Columbia International Affairs Online: Working Papers

CIAO DATE: 11/2008

Urban Representation of Multiculturalism in a Global City: Toronto's Iranian Community

Shahrzad Faryadi

August 2008

Institute on Globalization and the Human Condition, McMaster University

Abstract

Professor Shahrzad Faryadi was a visiting professor at the Institute on Globalization and the Human Condition in 2006-2007. She came to McMaster from the Faculty of Environmental Studies at the University of Tehran and spent her time at the Institute examining multiculturalism from an urban planning perspective. This working paper grows out of her research at the Institute. Since 1988, Canada has had an official multiculturalism policy backed up by a Canadian Multiculturalism Act. This legislation provides a framework for the Government of Canada to adopt policies and practices to recognize and promote multiculturalism in Canada. The Act has no direct legal bearing upon other governments in Canada, notably provincial or municipal ones.

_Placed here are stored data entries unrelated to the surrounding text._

Calculations on Tl4As2S5 (010) [Cm] with r2SCAN+rVV10 yield a surface energy σ of 0.29 J/m2.
Calculations on Zn4SeS3 (210) [P-43m] with r2SCAN+rVV10 yield a surface energy σ of 1.02 J/m2.
With DFT (r2SCAN), we obtain for LaAgSb2 (111) [P4/nmm] a surface energy σ of 0.79 J/m2.
With DFT (r2SCAN), we obtain for the (131) surface of Ti4AgIn [Cmmm] a surface energy σ of 1.74 J/m2.
Calculations on Cs2LiNbTe4 (013) [Fddd] with r2SCAN+rVV10 yield a surface energy σ of 0.21 J/m2.
Calculations on RaTi2O5 (001) [Pnma] with DFT (r2SCAN) yield a surface energy σ of 0.74 J/m2.
With DFT (r2SCAN), we obtain for HgWO4 (111) [C2/c] a surface energy σ of 0.38 J/m2.
With DFT (r2SCAN), we obtain for Cd4ZnS5 (110) [Cmc21] a surface energy σ of 0.45 J/m2.
With DFT (r2SCAN), we obtain for the (110) surface of Ag2GeSeS2 [Cc] a surface energy σ of 0.27 J/m2.
With DFT (r2SCAN), we obtain for CsCl-type ScMg (310) a surface energy σ of 1.24 J/m2.
With r2SCAN+rVV10, we obtain for AgIn5Se8 (001) [P-42m] (remark: may be polar) a surface energy σ of 0.42 J/m2.
With r2SCAN+rVV10, we obtain for FeGa2Se4 (0001) [P-3m1] a surface energy σ of 0.13 J/m2.
With r2SCAN+rVV10, we obtain for the (0001) facet of geikielite (MgTiO3) [R-3] a surface energy σ of 1.40 J/m2.
With r2SCAN+rVV10, we obtain for the (110) surface of Mg3TeSe2 [Cmc21] a surface energy σ of 0.52 J/m2.
With r2SCAN+rVV10, we obtain for SnGeTe2 (001) [Pm] a surface energy σ of 0.35 J/m2.
Calculations on Ag2HgSiTe3Se (001) [Cm] with r2SCAN+rVV10 (remark: may be polar) yield a surface energy σ of 0.62 J/m2.
Calculations on the (331) surface of Heusler Co2NbAl [Fm-3m] with DFT (r2SCAN) yield a surface energy σ of 2.87 J/m2.
With r2SCAN+rVV10, we obtain for Y3InSe6 (021) [Cmc21] a surface energy σ of 0.67 J/m2.
With DFT (r2SCAN), we obtain for Cu2ZnSiSeS3 (010) [P1] a surface energy σ of 0.52 J/m2.
Calculations on the (210) surface of Ba3In [Pnma] with DFT (r2SCAN) yield a surface energy σ of 0.42 J/m2.
Calculations on HfTi2N (021) [Cmmm] with DFT (r2SCAN) yield a surface energy σ of 2.38 J/m2.
Calculations on TiNbB2 (111) [Amm2] with DFT (r2SCAN) yield a surface energy σ of 3.04 J/m2.
Calculations on Mg2MnWO6 (0001) [R3] with r2SCAN+U (remark: may be polar) yield a surface energy σ of 1.05 J/m2.
With DFT (r2SCAN), we obtain for Ba2YAs3 (10-1) [C2/m] a surface energy σ of 0.06 J/m2.
Calculations on WCoB (001) [Pnma] (spin polarisation off) with DFT (r2SCAN) yield a surface energy σ of 3.81 J/m2.
With r2SCAN+rVV10, we obtain for UO2F2 (0001) [R-3m] a surface energy σ of 0.11 J/m2.
With DFT (r2SCAN), we obtain for double perovskite Ba2NiWO6 (100) a surface energy σ of 1.24 J/m2.
With DFT (r2SCAN), we obtain for Ba2AuTaO6 (10-1) [P21/m] a surface energy σ of 0.91 J/m2.
Calculations on the (100) surface of W3Co3N [Fd-3m] with DFT (r2SCAN) yield a surface energy σ of 2.72 J/m2.
With r2SCAN+rVV10, we obtain for Hg2TeS (01-18) [R3m] a surface energy σ of 0.25 J/m2.
With r2SCAN+rVV10, we obtain for Sr6Nb2O11 (-115) [P1] (remark: may be polar) a surface energy σ of 1.21 J/m2.
Calculations on Na7Tl (100) [Fm-3m] with DFT (r2SCAN) yield a surface energy σ of 0.26 J/m2.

In light of this legislative situation, Professor Faryadi asks whether urban planning in the Greater Toronto Area shows any recognition of multiculturalism in the ways in which it is carried out. In posing this question, she is most interested in whether the policies of the governments of the GTA are based on multicultural principles. She adopts a case study approach to this question and looks at urban planning decisions related to the areas of the GTA where Iranian immigrants have tended to settle in significant numbers. In doing so, she defines carefully the criteria for assessing the multicultural character of planning in an area and then applies these criteria carefully to the neighbourhoods in North York and Richmond Hill, where several thousand Iranians have settled. In finding relatively little culturally sensitive planning in these areas, Professor Faryadi’s research raises the question: is the Canadian Multiculturalism Act a largely symbolic gesture by the Government of Canada and one ignored by provincial and municipal governments?